I would distinguish carbon producing fossil fuels from carbon neutral biofuels though.

Posted by: Lord at August 6, 2007 2:53 PM

Sure. A carbon tax would encourage that sort of substitution across the spectrum which would be beneficial. That would be a long run shift though, and the full general equilibrium effects would be more complicated to work out.

Posted by: William Polley at August 6, 2007 3:07 PM

Fun is fun but lets just color me skeptical here:

"Food production is now so energy-intensive that more carbon is emitted providing a person with enough calories to walk to the shops than a car would emit over the same distance."

Now if I could just send my car to the store without me then maybe this works. But you continue to burn calories even while seated behind a steering wheel. Does the net caloric burn of walking over resting really emit more carbon than the combination of resting and driving? You would hate to think this guy just left the driver out of the calculation just to make a cheap point. Which I guess would make me a hater.

Posted by: Bruce Webb at August 10, 2007 1:48 PM

He used 3 miles as his distance. Say that takes 10 minutes to drive (that matches my time and distance to the supermarket almost exactly). How many calories do you burn sitting still for 10 minutes? I used this calculator

http://exercise.about.com/cs/fitnesstools/l/blcalorieburn.htm

to come up with about 15 calories for watching TV for 10 minutes for a 180 pound person.

So even if he did make that mistake (and the article doesn't give us enough info to say for sure), it makes less than a 10 percent difference in the number of calories, and so doesn't change the result.

There are probably better grounds on which to criticize the study. He assumed the calories were replaced by eating beef or drinking milk which are sort of worst case scenarios carbon-wise.

There is certainly a grain of truth in what he claims, but the danger here--as is the danger so often with things like this--is in the extrapolation. Ultimately he comes to the conclusion that you shouldn't buy anything from the supermarket or anything that's traveled too far. Honestly, and I am not trying to make a cheap point here, I'm serious... how different is that in concept from Mrs. Edwards' tangerine example--which also has a grain of truth but doesn't scale up very well?

Posted by: William Polley at August 10, 2007 2:59 PM

I would want to know how many more calories pedestrians actually eat vs drivers -- they aren't necessarily increasing caloric intake to maintain middle-age spread parity with SUV drivers.

## Task 1
Decide whether each statement agrees with the comment thread on carbon, walking and driving. Reply yes or no to each, quoting the words that decide it.
(a) The shift that a carbon tax would encourage is a short run one.
(b) The figure of about 15 calories is for a person weighing 180 pounds.
(c) The possible mistake makes a difference of more than 20 percent in the number of calories.
## Task 2
List every "Posted by" entry in the comment thread on carbon, walking and driving, in order, giving the name, date and time of each.
## Task 3
Use the comment thread on carbon, walking and driving to answer these questions.
(a) From what would Lord distinguish carbon producing fossil fuels?
(b) How many miles are given as the distance used?
(c) Whose tangerine example is mentioned?

## Provided information
Approximate values from a learned model (not simulated directly):

compound	symmetry	case	method	remark	result
tetragonal ordered Ge0.75Si0.25	#115	Cr replacing Si	an ML model of the study of a defect (r2SCAN, against HSE06's band edges)	further charges may be stable	defect formation energy for a midgap Fermi level, minimized over the allowed atomic chemical potentials 2.09 eV
orthorhombic CaMn2N4W	#70	migration of the Ca interstitial, ion charge: 2, path: the easiest	ML-r2SCAN on a learned potential's paths	-	migration barrier 0.77 eV
Sb-S-Ga glass (29 at.% S and 24 at.% Ga, balance Sb)	-	-	ML-r²SCAN	a learned potential made the glass	low-frequency dielectric constant 26.2
orthorhombic BeCa7N4Te2	#63	-	ML-r2SCANh	-	ε(0) 14.9
R-3m Sb(0001) on F-43m AlSb(111)B	-	-	ML-r2SCAN+rVV10	this method failed a lab check	W_sep 0.57 J/m2
tetragonal Co2Ga3Ti3	#123	-	ML-r²SCAN	-	plasma energy 2.66 eV
orthorhombic C3MnV3(111)	#65	-	ML-LDA	-	electron work function 4.58 eV
amorphous Si52La48 oxide	-	-	an ML model of a learned potential	-	density 4.46 g/cm³
hexagonal RbS2Tm	#194	-	ML-r2SCAN+rVV10	-	electron effective mass m* 0.54 m₀
orthorhombic ErNiSi2(112)	#63	-	ML-PBEsol	-	surface formation energy 1.58 J/m2
orthorhombic In3S4Sb	#31	-	ML-r2SCAN+rVV10	-	shear modulus 10.3 GPa
hexagonal Pd3Pt2Sr	#191	-	ML-r²SCAN	-	plasma energy 4.66 eV
rhombohedral BiCaGa(01-12)	#166	-	ML-r2SCAN+rVV10	-	surface formation energy 0.68 J/m2
orthorhombic Fe2KMg5	#71	-	ML-r²SCAN	-	predicted band gap 0.00 eV
RuSi	P213	Al on Si's site, in the growth that favours it most	ML-r2SCAN with HSE06 band edges	further charges may be stable	formation energy for EF in the middle of the band gap 0.40 eV
Ru5Rh4	R-3m	(10-11) surface	ML-r2SCAN+rVV10	-	electron work function 4.85 eV
cubic Ge3Sc4(100)	#220	-	ML-r2SCAN+rVV10	-	surface formation energy 1.66 J/m2
hexagonal BRu4	#187	-	ML-PBEsol	-	predicted band gap 0.00 eV
β-AlIn0.5Ga0.5O3/β-Al0.75Ga1.25O3 on β-Al0.75Ga1.25O3(001)	-	-	an ML model of a dielectric-dependent hybrid + spin-orbit coupling	this method failed a lab check	valence-band offset (β-AlIn0.5Ga0.5O3 minus β-Al0.75Ga1.25O3) 0.20 eV
monoclinic B3V2	#11	-	ML-r²SCAN	-	B0 292 GPa
monoclinic Mg9Te14	#13	-	ML-r2SCAN+rVV10	-	E_form -0.76 eV/atom
In0.5625Al0.3125Ga0.125As–Al0.6875Ga0.3125As0.25Sb0.75 heterointerface on Ge(110)	-	-	ML-HSE06 + spin-orbit coupling	this method failed a lab check	valence-band offset (In0.5625Al0.3125Ga0.125As minus Al0.6875Ga0.3125As0.25Sb0.75) -0.60 eV
Mn2FeCoRu2	P4mm	-	ML-r²SCAN	-	shear modulus 95 GPa
amorphous As22Sb14Ge17Te27S20	-	-	an ML model of a learned potential	-	density 4.78 g/cm³
rhombohedral CdHfLu2O6	#146	-	ML-r²SCAN	-	electron effective mass m* 0.45 m₀
orthorhombic As2O4Sr	#63	-	ML-r²SCAN	-	B0 60 GPa
Nb2Ir2GaBi	I-42d	-	ML-r²SCAN	-	electron effective mass m* 0.31 m₀
tetragonal Al3CuFe9MnNi2	#129	-	ML-r²SCAN	-	shear modulus 67 GPa
KYSnSe2S	Ima2	-	ML-HSE06	-	electronic contribution to the dielectric constant 7.73
CaCuI4 bilayer	-	-	ML-r2SCAN+rVV10	this method failed a lab check	work of separation W_sep 0.219 J/m2
NaCo(HCO2)3	C2/c	-	ML-r2SCAN+U	-	shear modulus 15.5 GPa
tetragonal CsFO5Ta2	#92	-	ML-r²SCAN	-	electron effective mass m* 1.88 m₀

## Task output 1
(a) No: "That would be a long run shift though"
(b) Yes: "about 15 calories for watching TV for 10 minutes for a 180 pound person"
(c) No: "it makes less than a 10 percent difference in the number of calories"

## Task output 2
- Lord, August 6, 2007, 2:53 PM
- William Polley, August 6, 2007, 3:07 PM
- Bruce Webb, August 10, 2007, 1:48 PM
- William Polley, August 10, 2007, 2:59 PM

## Task output 3
(a) Carbon neutral biofuels
(b) 3 miles
(c) Mrs. Edwards'